Mark, unglazed but fired ceramic pieces would be my first choice. Chemically, they are darned near completely inert, and you can put them in the dishwasher or the oven without damage. You can also soak them in strong bleach solutions, as well as sanitizer-strength K-meta. You might look for a local ceramics shop. They make "greenware" that customers buy, take home, clean up, glaze, and then bring back to be fired. The greenware is made in molds at the shop, and is very fragile. Ask the owner to save the next broken piece of greenware and fire it for you raw. (This is a good time to trade hobbies - a bottle of wine for a lifetime supply of unglazed ceramic chunks.) Break the resulting ceramic into pieces that will fit through the neck of a carboy.
It occurs to me that this might also be an alternative for those who use marbles instead of topping up.
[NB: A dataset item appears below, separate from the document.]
Simulation summary

When tetragonal ordered Sc0.5In0.5N in P4/mmm is calculated with WC, the volume is 12.0 Å³/atom. When Mg2Zn2Se3Te in Cm is calculated with DFT (PBE), the hole mass (harmonic mean over directions) is 0.334 m_e. When BaTiO3 (Amm2) at ambient pressure is measured, the volume is 12.87 Å³/atom (diffraction). We ran DFT (PBEsol) on orthorhombic BaTiO3 (barium metatitanate) in Amm2 (at a pressure of 9 GPa) and found that its volume is 12.1 Å³/atom. When Cu2V3S6Te in P-62m is calculated with vdW-DF-cx, the computed band gap is 0.00 eV. We ran SevenNet-l3i5 (machine-learned potential) on tetragonal CaCoO2 in P4/mmm ([100] axis strained uniaxially by -1.6%) and found that its volume is 12.2 Å³/atom. When rhombohedral Nb2CSi in R-3m is calculated with PET-OMat-S (machine-learned potential) (remark: without LO-TO splitting), the highest zone-center phonon frequency is 621 cm-1. When Cr3Si-type Nb3Sb ([110] axis strained uniaxially by +2%) is calculated with RPBE (remark: doubtful), the density of states within about 0.2 eV of the Fermi level is 0.483 states/eV per atom. When tetragonal ordered NaCl0.75Br0.25 in I4/mmm (-0.75% (100) biaxial strain) is calculated with DFT (r2SCAN), the computed smallest direct gap is 5.542 eV. When tetragonal HfVO4 in P-42_1m (FM spin arrangement) is calculated with DFT (PBEsol), the lattice constant a is 4.662 Å, the lattice constant c is 6.064 Å, the density is 7.394 g/cm³ and the mean distance to the nearest neighbour is 1.935 Å. We ran DFT (PBE) on trigonal Ti2VSnSe8 in P-3m1 (-2.4% (0001) biaxial strain) and found that its density of states within about 0.4 eV of the Fermi level is 0.399 states/eV per atom, its spin polarisation near the Fermi level is 29.36 % and its largest spin moment on one atom is 1.515 μB. Experiment gives RbBr (Fm-3m) a volume of 40.65 Å³/atom (diffraction). When rock-salt rubidium bromide in Fm-3m is calculated with DFT (PBEsol), the volume is 40.1 Å³/atom. When a 2D form of GeBiSbTe4 (+3% uniaxial strain along the shortest lattice vector, other dimensions fixed) is calculated with DFT (PBEsol), the energy relative to the unstrained cell is 5.192 meV/atom and the uniaxial stress, positive in tension is 2.495 N/m. We ran DFT (PBEsol) on hexagonal K4PCl in P-6m2 and found that its density is 2.040 g/cm³, its mean distance to the nearest neighbour is 3.161 Å, its lattice constant a is 5.430 Å and its mean distance from the K site to its first shell of neighbours is 3.516 Å. When SnSi3Ge4 in Amm2 (+2.4% uniaxial strain along [010]) is calculated with DFT (PBEsol), the energy relative to the unstrained cell is 4.509 meV/atom and the uniaxial stress, positive in tension is 2.655 GPa. When trigonal Ga8N5P3 in P3m1 is calculated with SCAN, the density of states within about 0.4 eV of the Fermi level is 0.255 states/eV per atom. We ran HSE06@PBE on trigonal Mg2CdZnO4 in P3m1 (+1% (11-20) biaxial strain) and found that its computed band gap is 2.37 eV. When orthorhombic KAlHf2O6 in Amm2 is calculated with DFT (r2SCAN), the volume is 17.5 Å³/atom. We ran DFT (PBE) on hexagonal Ba3N in P6_3/mcm (+1% [0001] uniaxial strain, lateral dimensions fixed) and found that its density of states within about 0.2 eV of the Fermi level is 0.781 states/eV per atom, its energy relative to the unstrained cell is 0.614 meV/atom and its uniaxial stress, positive in tension is 0.501 GPa. When unstrained SiO2 (P6222) is measured, the volume is 13.23 Å³/atom (diffraction). We ran non-SCC DFTB (tight binding) on hexagonal SiO2 (silicon(IV) oxide) in P6_222 (-1% (10-10) biaxial strain) and found that its volume is 12.9 Å³/atom. When orthorhombic Zr2TiSiO8 in Cmm2 is calculated with mBJ, the hole mass (harmonic mean over directions) is 2.829 m_e. Experiment gives NbC (Fm-3m) a volume of 11.16 Å³/atom (diffraction). When hexagonal NbC (columbium carbide) in P6_3mc is calculated with PET-MAD-S 1.6 (machine-learned potential), the volume is 14.1 Å³/atom. As measured, PtO2 (P-3m1) has a density of 10.2 g/cm³. When cubic PtO2 (platinic oxide) in Fm-3m is calculated with DFT (r2SCAN) (remark: doubtful), the density is 11.98 g/cm³. We ran PET-OMat-S (machine-learned potential) on orthorhombic ordered Sn0.5Ge0.25Si0.25 in Pmm2 (-1% (001) biaxial strain) (remark: without LO-TO splitting) and found that its highest zone-center phonon frequency is 327 cm-1. When orthorhombic HfTaSi4 in Amm2 is calculated with DFT (r2SCAN) (remark: doubtful: it includes the strain energy of another functional's geometry), the formation energy is -0.38 eV/atom.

DFT results

LDA gives BAs (boron monoarsenide) in P63/mmc an E_f of 0.43 eV per atom. PBE0@PBE gives the (110) facet of ordered Zn0.5Cd0.5Te in I-42d (6.7 Å thick film) a calculated band gap of 3.00 eV. PBEsol predicts that a neutral vacant Sc site (VSc) in thortveitite-type scandium pyrosilicate (periodic cell with 33 atoms) has a mean outward displacement of first-shell atoms from the defect site of 0.399 angstrom and a max. displacement of host atoms of 0.706 angstrom. LDA gives the (11-20) facet of nickeline (nickel monoarsenide) (3.6 Å thick film) an electronic density of states near the Fermi level (within about 0.4 eV) of 0.519 states/eV per atom. PBE+D3(BJ) gives the (100) surface of GeSiO4 in P21 (8.8 Å film) an ionization potential of 8.26 eV. PBE gives the (100) surface of FeB-type HfSi in Pnma (6.8 Å film) a vacuum work function of 2.87 eV. PBEsol predicts that a neutral Li vacancy in LiHS in Ama2 (48-atom cell) has a total spin moment ms of the cell of 1 Bohr magnetons and a largest atomic spin magnetic moment of 0.075 Bohr magnetons. LDA gives an atomically thin sheet of Ni2P2As3F3 in Cm (layer count 2) (remark: doubtful) an electronic density of states near the Fermi level (within about 0.2 eV) of 0.235 states/eV per atom. HSE06 predicts that the (100) facet of ordered SnS0.5Se0.5 in Pmn21 (6.2 Å thick film) has a calculated band gap of 1.22 eV. r2SCAN predicts that the (010) surface of CdSb in Pbca (12.4 Å film) has an E_vac − E_CBM of 3.88 eV. PBE0@PBE gives an atomically thin sheet of ZrHf3S4Se4 in P3m1 (layer count 2) a calculated band gap of 2.10 eV. HSEsol gives an atomically thin sheet of PtS2 (platinum(IV) sulfide) in P-3m1 (layer count 2) a calculated Eg (direct) of 1.921 eV. r²SCAN+rVV10 gives the (100) facet of ordered Ge0.75Si0.25 in C2/m (19.5 Å slab, dangling bonds saturated with H) a calculated band gap of 0.91 eV. PBEsol predicts that a neutral interstitial B atom (B_i) in MoN (molybdenum mononitride) in P63/mmc (periodic cell with 32 atoms) has an electronic density of states near the Fermi level (within about 0.4 eV) of 0.451 states/eV per atom. r2SCAN gives 15R-SiC in R3m a calculated largest energy gap near the Fermi level of 2.325 eV and a calculated energy gap between occupied and unoccupied states of 2.325 eV. As measured, it has a band gap of 3.0 eV (15R, indirect). WC gives the (100) surface of In2Ga3P5 in Imm2 (8.0 Å film) an ionization potential of 5.32 eV. r2SCAN predicts that InAl2Sb3 (indium aluminum antimonide) in P3m1 has an a-axis length of 4.457 angstrom, a cell parameter along the c axis of 10.93 angstrom, a density ρ of 4.715 g/cc, a ⟨dNN⟩ of 2.698 angstrom and a minimum interatomic distance of 2.665 angstrom. SCAN gives the (110) facet of cassiterite (stannic oxide) (13.5 Å thick film) (remark: doubtful: it includes the strain energy of another functional's geometry) a surface energy per unit area of 1.37 J/m². r²SCAN+D3(BJ) predicts that Sn on the Nb site (SnNb) in HfTaNbC3 (hafnium tantalum niobium carbide) in I4mm (substitution level 1/5) has a substitutional energy of 5.30 eV. PBEsol predicts that the (010) surface of monoclinic HfO2 in P21/c (7.7 Å film) has an ionization potential of 3.72 eV. GLLB-SC predicts that an atomically thin sheet of ordered GeS0.5Se0.5 in P21/m (thickness 1 layer) has a calculated Eg (direct) of 2.221 eV. When bulk GeS0.5Se0.5 (alloy, Pnma) is measured, the smallest direct gap is 1.38 eV (polarised absorption and photoreflectance). r2SCAN gives a neutral interstitial H atom (H_i) in Se (elemental selenium) in P3121 ((0001) biaxial strain ε = -1%, 27-atom cell, relative to the pure elements) (remark: doubtful: it includes the strain energy of another functional's geometry) a formation enthalpy of 1.00 eV. r2SCAN gives a neutral vacant O site (VO) (site 4 of 9) in NaH2As3O9 in P-1 (pure-element reservoirs, 30-atom supercell) (remark: doubtful: it includes the strain energy of another functional's geometry) a formation enthalpy of 2.86 eV. PBE predicts that the (11-20) facet of LiOsO3 (lithium osmate) in R-3c (5.1 Å thick film) (remark: doubtful: it includes the strain energy of another functional's geometry) has a surface energy per unit area of 1.19 J/m². PBE predicts that the (010) surface of In2GaAl2As5 in Cm (6.3 Å film) has a surface energy per unit area of 0.60 J/m². MACE-MPA-0+D3(BJ) (machine-learned potential) predicts that an atomically thin sheet of ordered InSe0.5S0.5 in Cm (thickness 1 layer) has a cleavage energy of 0.30 J/m². r2SCAN predicts that GaInS3 (gallium indium sulfide) in R-3 has a mean clamped-ion dielectric constant of 8.492 and a static refractive index n(0) averaged over directions of 2.914. LDA predicts that intermetallic LaBiPb2 in P4/mmm has a ΘD (elastic) of 143.3 K. PBE gives the (110) facet of TiHfGe2Si2 in F222 (8.7 Å thick film) a vacuum work function of 3.99 eV. PBEsol predicts that C15 ZrMo2 in Fd-3m has an electronic density of states near the Fermi level (within about 0.4 eV) of 0.626 states/eV per atom. revPBE gives the (010) facet of Na2CdSnSe4 (sodium cadmium tin selenide) in C2/m (4.0 Å thick film) an E_vac − E_CBM of 3.37 eV. PBEsol gives the (0001) surface of β-Ge3N4 in P63/m (7.7 Å film) an E_vac − E_CBM of 5.14 eV.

Even if you are not doing vacuum degassing, ceramic shards could probably be had for free at the local shop. I would avoid glazed pieces, as some of the glazes use heavy metals, including lead, for color.
OK - major change!!! Just spoke to SWMBO, who used to do ceramics. The procedure is to buy the greenware, take it home and clean it up, have it fired the first time, glaze it, and have it fired again to melt the glaze. Sometimes, if there is a flaw in the greenware, the object breaks during the first firing. Voila! Scraps of unglazed ceramic. If you need them right away then buy something - a life sized bunny 3/8" thick would be about $10 here, and $5 to fire it - and just tell the owner to fire it as is. Take it home, hit it with a hammer, and you have double duty wine displacement stuff.
One final note - a porous surface is of little help unless you are A) vacuum degassing, or B) trying to boil something without a lot of splashing. It won't help for those of us who stir-degas.